Red Velvet Cake (with fondant icing)
Ingredients
- Cake flour - 2 2/3 cups
- Cocoa Powder (unsweetened) - 2 tbsp
- Baking Soda - 1 tsp
- Salt - 1 tsp
- Unsalted Butter - 1/2 cup (Room Temperature)
- Sugar - 1 1/2 cup
- Eggs - 2
- Vegetable Oil - 1 cup
- White Vinegar - 1 tsp
- Vanilla Extract - 2 tsp
- Butter Milk - 1 cup
- Red Food Coloring Gel - 1-2 oz
- Powdered Sugar - 1 1/4 cup
- Cream Cheese - 17 oz (Room Temperature)
- Vanilla Extract - 1 tsp
- Whipping Cream - 1 1/3 cup (Chilled)
- White fondant (ready to roll) - 1 pack
- Red Fondant (ready to roll) - 1 pack
Red Velvet Cake Making:
- Sift cake flour, cocoa powder, baking soda and salt twice and mix them well, set aside.
- Blend unsalted butter and sugar together using blender machine until combined.
- Add eggs to the above blended butter sugar mixture one by one while machine is running.
- Now, add vegetable oil and blend along.
- Add white vinegar, vanilla extract, butter milk (room temperature) and blend along.
- Slowly add the flour mixture made before and blend well together.
- Gradually add food color and blend along.
- Grease cake pan with butter/vegetable oil and dust with flour.
- Pour mixture and level them
- Set 180 degree C temperature in oven, set pan and cook for 30 mins (pre-heated)
- Insert tooth pick after 30 mins if it comes out clean, remove pan out of oven, cool them for 10 mins.
- Now, take cake out and cool them completely. (Divide mixture into two and bake twice)
- Sift powdered sugar and keep aside.
- Blend cream cheese, vanilla extract.
- Add powdered sugar and blend along until smooth, keep aside.
- Whip whipping cream well and gently fold into cream cheese mixture with spatula (don't blend).
- Apply in between cakes, around cake and decorate.
- Roll white fondant in a surface, use powdered sugar in surface so that fondant will not stick to surface.
- Gently cover cake with rolled white fondant, remove extras.

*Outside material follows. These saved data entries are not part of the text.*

| Formula | Space group | Method | Result |
|---|---|---|---|
| Mn₄Cr₂Ga₃C₃ | C2/c | ML-r²SCAN | intraband plasma frequency 1.8 eV |
| Ca₆Rh₂Au | Immm | ML-r²SCAN | intraband plasma frequency 2.3 eV |
| Ni₂P₅O₁₆ | R3̄ | ML-r2SCAN+U | intraband plasma frequency 0.5 eV |
| SrPd4Te2 | P42/mnm | ML-r²SCAN | intraband plasma frequency 3.2 eV |
| Sr2Pt7ZnAs3 | I-4m2 | ML-r²SCAN | intraband plasma frequency 2.6 eV |
| Y2Ag15Cu2 | R-3m | ML-r²SCAN | intraband plasma frequency 4.8 eV |
| YNiHfFe | P4mm | ML-r²SCAN | intraband plasma frequency 4.2 eV |
| Ba6PdSb2Au | P21/c | ML-r²SCAN | intraband plasma frequency 1.1 eV |
| Sr₃Rh₂Ga₉ | Immm | ML-r²SCAN | intraband plasma frequency 3.3 eV |
| TlFeSe2 | P63/mmc | ML-r²SCAN | intraband plasma frequency 1.2 eV |
| ZrIr₂Al₄ | I4/mmm | ML-r²SCAN | intraband plasma frequency 4.1 eV |
| CaMg3B3Ir2W3 | R3m | ML-r²SCAN | intraband plasma frequency 3.3 eV |
| LaYBi | I4/mmm | ML-r²SCAN | intraband plasma frequency 2.8 eV |
| Cu₃Be₄O₁₂ | Im3̄ | ML-r²SCAN | intraband plasma frequency 1.7 eV |
| Sr₄Ag₂Mg | R3̄m | ML-r²SCAN | intraband plasma frequency 3.1 eV |
| NdNi2In | Pmma | ML-r²SCAN | intraband plasma frequency 3.7 eV |
| DyZr₂Cu | I4/mmm | ML-r²SCAN | intraband plasma frequency 3.2 eV |
| SmCrSi₂ | Cmcm | ML-r²SCAN | intraband plasma frequency 2.3 eV |
| HfZr₂Sc₆Co₃Pt₆ | C2/m | ML-r²SCAN | intraband plasma frequency 2.7 eV |
| PbW₂O₆ | Fm3̄m | ML-r²SCAN | r2SCAN plasma frequency 5.0 eV |
| Y₆Al₂Pt | Fm3̄m | ML-r²SCAN | intraband plasma frequency 1.9 eV |
| Ti4NbGe3 | I4/mcm | ML-r²SCAN | intraband plasma frequency 2.4 eV |
| Sc₃B₂ | Immm | ML-r²SCAN | intraband plasma frequency 3.0 eV |
| Ru₆Ge₅Rh | Cmmm | ML-r²SCAN | intraband plasma frequency 4.8 eV |
| WB₃ | I4₁/amd | ML-r²SCAN | intraband plasma frequency 3.4 eV |
| LaYTiAl | Amm2 | ML-r²SCAN | intraband plasma frequency 1.8 eV |
| CoGeTe₄ | C2/m | ML-r2SCAN+rVV10 | intraband plasma frequency 3.9 eV |
| Hf₂Ti₂N₃ | P2/m | ML-r²SCAN | intraband plasma frequency 3.7 eV |
| Ag3Th | Fm-3m | ML-r2SCAN, from the Fermi surface | direction-averaged plasma frequency 4.8 eV |
| MgZn₃W₁₂ | P4/mmm | ML-r²SCAN | intraband plasma frequency 3.8 eV |
| Na₇CrSb₇Te₉ | P1̄ | ML-r2SCAN+rVV10 | intraband plasma frequency 1.0 eV |
| ScAg₂Al | P6₃/mmc | ML-r²SCAN | intraband plasma frequency 4.2 eV |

- Similarly roll red fondant and make shapes, decorate on cake as you wish. (Microwave little amount of white fondant along with 1 tbsp of water for 10 seconds till it dissolves. This will act as a edible glue for pasting red fondant shapes on white fondant)
- Store in room temperature for 3-4 days.
- Refrigerate by covering them air tight.